> On Sep 11, 2018, at 1:45 PM, Geert Janssens <geert.gnuc...@kobaltwit.be>
> wrote:
>
> Somewhere in the long thread about future documentation directions the issue
> of translating documentation was raised. Rightfully so, because this is
> currently a very challenging task.
>
> The initial translation, while a huge job, is relatively straight forward:
> one
> takes the English docbook files and translates each paragraph and header, one
> by one. In the end one ends up with the same docbook files in your language.
>
> Documentation updates on the other hand are more challenging. Whenever the
> English document is changed the only clue as to what has changed is in the
> git
> logs. Git, while very powerful, is not very translator-friendly. It's
> targeting a completely different use case.
>
> For translations other tools exist. The best-known to us is gettext. This
> works by creating a message catalog of all translatable strings with tooling
> to help in translating them. Whenever an original string changes it is
> relatively easy for the translator to figure out which string has changed and
> make the necessary changes in the translation as well.
>
> These two methods behave very differently in case of partially translated
> documentation:
>
> * With our old method only documentation that has been translated in
> available
> in that language.
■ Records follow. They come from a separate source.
Compound; Symmetry; System; Theory; Remark; Result
SrLi4P2; R-3m, rhombohedral; -; HSE06 + spin-orbit coupling; -; intrinsic Seebeck coefficient at 900 K -215 μV K⁻¹
Nb2RuPdSn2; I-42d; -; r²SCAN; -; "maximum Pockels coefficient r_max 2.87 pm/V; maximum n³r 337 pm/V; maximum electro-optic figure of merit n³r/ε (ε along the field) 9.63 pm/V"
RhSi; P21/c; -; r2SCAN + spin-orbit coupling; The undoped crystal's own electrons and holes change the coefficient by 10 μV/K or more up to 10²⁰ per cm³ at 300 K, up to 10²¹ at 600 K and up to 10²¹ at 900 K, and the second set's often at heavier doping and lower temperature too. Those values, of which some even have their sign reversed, hang on the overlap, and on giving electrons and holes the same relaxation time. HSE06 gives these bands no gap; "intrinsic Seebeck coefficient at room temperature -4 μV K⁻¹; intrinsic Seebeck coefficient at 600 K -14 μV K⁻¹; intrinsic Seebeck coefficient at 900 K -20 μV K⁻¹"
Cu4Hf3Si2; P-62m, hexagonal; -; PBEsol + spin-orbit coupling; -; phonon energy ħω below which 50% of the resistivity ρ(77 K) arises 14 meV
RuAlSrO6; P312, trigonal; at T = 300 K; r²SCAN; -; "κL along a in a single 100 nm grain 3.0 W/(m K); κL ∥ b (within one 100 nm grain) 3.0 W/(m K); intragrain lattice thermal conductivity along c for a grain size of 100 nm 1.8 W/(m K)"
AuCu3-type Pt3Y; -; -; r²SCAN; -; electron-phonon resistivity at 300 K 14.0 micro-ohm cm
Ca2SF2; P-3m1, trigonal; at T = 300 K; r²SCAN; -; "size of cubic forces relative to harmonic forces in per cent for classical thermal motion 19; four-phonon percentage of the total scattering rate of heat-carrying phonons 12; wave-like tunneling share of κL in percent 5"
MoZnBa2O6; Fm-3m, cubic; electron carriers; HSE06 + spin-orbit coupling; -; "300 K Seebeck coefficient when doped to 1e+18 carriers per cubic centimeter -644 μV K⁻¹; 300 K Seebeck coefficient when doped to 1e+19 carriers per cubic centimeter -446 μV K⁻¹; 300 K Seebeck coefficient when doped to 1e+20 carriers per cubic centimeter -253 μV K⁻¹; 300 K Seebeck coefficient when doped to 1e+21 carriers per cubic centimeter -93 μV K⁻¹"
Ag2In2Te3S; C2; at 300 K; r2SCAN+rVV10; -; "50% thermal conductivity accumulation frequency 17 cm⁻¹; 90% thermal conductivity accumulation frequency 67 cm⁻¹"
AlIn2N3; Cmc2_1, orthorhombic; -; r²SCAN; -; "maximum Pockels coefficient r_max 2.01 pm/V; maximum n³r 30.7 pm/V; maximum electro-optic figure of merit n³r/ε (ε along the field) 2.54 pm/V"
chalcopyrite CdSiAs2; I-42d; -; r2SCAN + spin-orbit coupling; -; "intrinsic conductivity per unit relaxation time (σ/τ) at T = 600 K 8.6e-05 ×10¹⁸ per Ω m s; intrinsic conductivity per unit relaxation time (σ/τ) at T = 900 K 0.0057 ×10¹⁸ per Ω m s"
SrCaSn; Pnma; electrons; r2SCAN + spin-orbit coupling; The undoped crystal's own electrons and holes change the coefficient by 10 μV/K or more up to 10¹⁸ per cm³ at 600 K and up to 10¹⁹ at 900 K, and the second set's often at heavier doping and lower temperature too. Those values hang on the gap, and on giving electrons and holes the same relaxation time. r2SCAN usually makes a gap too narrow. HSE06 gives these bands a gap of 0.64 eV; "300 K Seebeck coefficient when doped to 1e+18 carriers per cubic centimeter -366 μV K⁻¹; 300 K Seebeck coefficient when doped to 1e+19 carriers per cubic centimeter -179 μV K⁻¹; 300 K Seebeck coefficient when doped to 1e+20 carriers per cubic centimeter -76 μV K⁻¹; 300 K Seebeck coefficient when doped to 1e+21 carriers per cubic centimeter -41 μV K⁻¹"
trizirconium tetranitride; R-3m, rhombohedral; at T = 300 K; r²SCAN; -; "median mean free path of heat carriers 8.4 nm; median group speed of heat-conducting phonon modes 3.9 km s⁻¹; median relaxation time τ of the heat carriers 2.3 ps"
HgCd3Te4; I-42m; -; r2SCAN+rVV10; -; "1D u_rms(Hg) at 0 K 0.048 Å; 1D u_rms(Cd) at 0 K 0.050 Å; 1D u_rms(Te) at 0 K 0.043 Å"
Sc2Se2S; Immm, orthorhombic; at T = 300 K; r²SCAN; -; "50% thermal conductivity accumulation frequency 64 cm⁻¹; 90% thermal conductivity accumulation frequency 166 cm⁻¹"
ordered Sb2Se1.5S1.5; P2_1/m, monoclinic; electron carriers; r2SCAN + spin-orbit coupling; The undoped crystal's own electrons and holes change the coefficient by 10 μV/K or more up to 10¹⁸ per cm³ at 900 K, and the second set's often at heavier doping and lower temperature too. Those values hang on the gap, and on giving electrons and holes the same relaxation time. r2SCAN usually makes a gap too narrow. HSE06 gives these bands a gap of 1.47 eV; "300 K Seebeck coefficient when doped to 1e+18 carriers per cubic centimeter -492 μV K⁻¹; 300 K Seebeck coefficient when doped to 1e+19 carriers per cubic centimeter -294 μV K⁻¹; 300 K Seebeck coefficient when doped to 1e+20 carriers per cubic centimeter -106 μV K⁻¹; 300 K Seebeck coefficient when doped to 1e+21 carriers per cubic centimeter -27 μV K⁻¹"
GaV3N; Cmcm, orthorhombic; -; r²SCAN; -; "percent change in lattice parameter a per 1% change in volume 0.27; relative change in lattice constant b (%) for a volume expansion of 1% 0.50; relative change in cell parameter c (%) for a relative volume change of 1% 0.23"
Ba6Te3Se2S; C2/m, monoclinic; at T = 300 K; r2SCAN+rVV10; -; "phonon thermal conductivity 3.9 W/(m K); kL (no isotope scattering) 4.0 W/(m K); lattice thermal conductivity of a polycrystal with 100 nm grains 2.6 W/(m K); lattice thermal diffusivity 3.7 mm²/s; ρc_v 1.05 MJ/(m³ K); heat-capacity-weighted anharmonic phonon linewidth as a percentage of frequency 1.5"
infinite-layer CuCaO2; -; -; r²SCAN; may be too low, without LO-TO splitting; ω_max 632 cm⁻¹
trinickel diborate; Pnnm, orthorhombic; at T = 600 K; r2SCAN+U; -; "lattice contribution to the thermal conductivity parallel to a 6.1 W/(m K); κ_lat (b axis) 5.3 W/(m K); c-axis phonon thermal conductivity kph 5.9 W/(m K)"
gadolinium oxyselenide; P-3m1, trigonal; at T = 600 K; r²SCAN; -; "κL along a in a single 100 nm grain 5.2 W/(m K); κL ∥ b (within one 100 nm grain) 5.2 W/(m K); intragrain lattice thermal conductivity along c for a grain size of 100 nm 3.3 W/(m K)"
InPO4; Pnma; holes; r2SCAN + spin-orbit coupling; -; "300 K Seebeck coefficient when doped to 1e+18 carriers per cubic centimeter 719 μV K⁻¹; 300 K Seebeck coefficient when doped to 1e+19 carriers per cubic centimeter 521 μV K⁻¹; 300 K Seebeck coefficient when doped to 1e+20 carriers per cubic centimeter 324 μV K⁻¹; 300 K Seebeck coefficient when doped to 1e+21 carriers per cubic centimeter 139 μV K⁻¹"
hexagonal tungstia; P6/mmm, hexagonal; electron carriers; r2SCAN + spin-orbit coupling; The undoped crystal's own electrons and holes change the coefficient by 10 μV/K or more up to 10¹⁸ per cm³ at 900 K, and the second set's often at heavier doping and lower temperature too. Those values hang on the gap, and on giving electrons and holes the same relaxation time. r2SCAN usually makes a gap too narrow. HSE06 gives these bands a gap of 1.68 eV; "300 K Seebeck coefficient when doped to 1e+18 carriers per cubic centimeter -477 μV K⁻¹; 300 K Seebeck coefficient when doped to 1e+19 carriers per cubic centimeter -294 μV K⁻¹; 300 K Seebeck coefficient when doped to 1e+20 carriers per cubic centimeter -149 μV K⁻¹; 300 K Seebeck coefficient when doped to 1e+21 carriers per cubic centimeter -25 μV K⁻¹"
Al3Sr3Ge2SbO14; P321, trigonal; electron carriers; r2SCAN + spin-orbit coupling; -; "300 K Seebeck coefficient when doped to 1e+18 carriers per cubic centimeter -387 μV K⁻¹; 300 K Seebeck coefficient when doped to 1e+19 carriers per cubic centimeter -198 μV K⁻¹; 300 K Seebeck coefficient when doped to 1e+20 carriers per cubic centimeter -61 μV K⁻¹"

Untranslated parts are not available at all.
> * With the gettext method the full documentation is always presented to the
> user. For parts that have been translated, this translation will be shown.
> For
> parts that have not been translated, the original English text will be shown.
>
> Also in the old method documentation doesn't move unless a translator makes
> modifications. In the gettext method the translation may change whenever the
> English original changes. And even a simple change of punctuation would hide
> a
> translation from the end user (at least that's what happened in our current
> Italian translation, which is based on the gettext method).
>
> I honestly don't know which end result is preferred by non-English speaking
> end users. Perhaps we should poll for this in our non-English mailing lists.
>
> That's what we have now and I think we should be able to do better. Both for
> our translators as for our end users.
>
> In the light of the upcoming major rework of the guide, option one will end
> in
> a lot of translator frustration. Translators will be required to interpret
> git
> logs and diffs to learn what has happened. As said, git is not a very good
> tool for non-developers to deal with.
>
> So I'm inclined to look for improvements in the gettext method.
>
> For the direct issues mentioned above:
> 1. losing translations on something as simple as a punctuation change.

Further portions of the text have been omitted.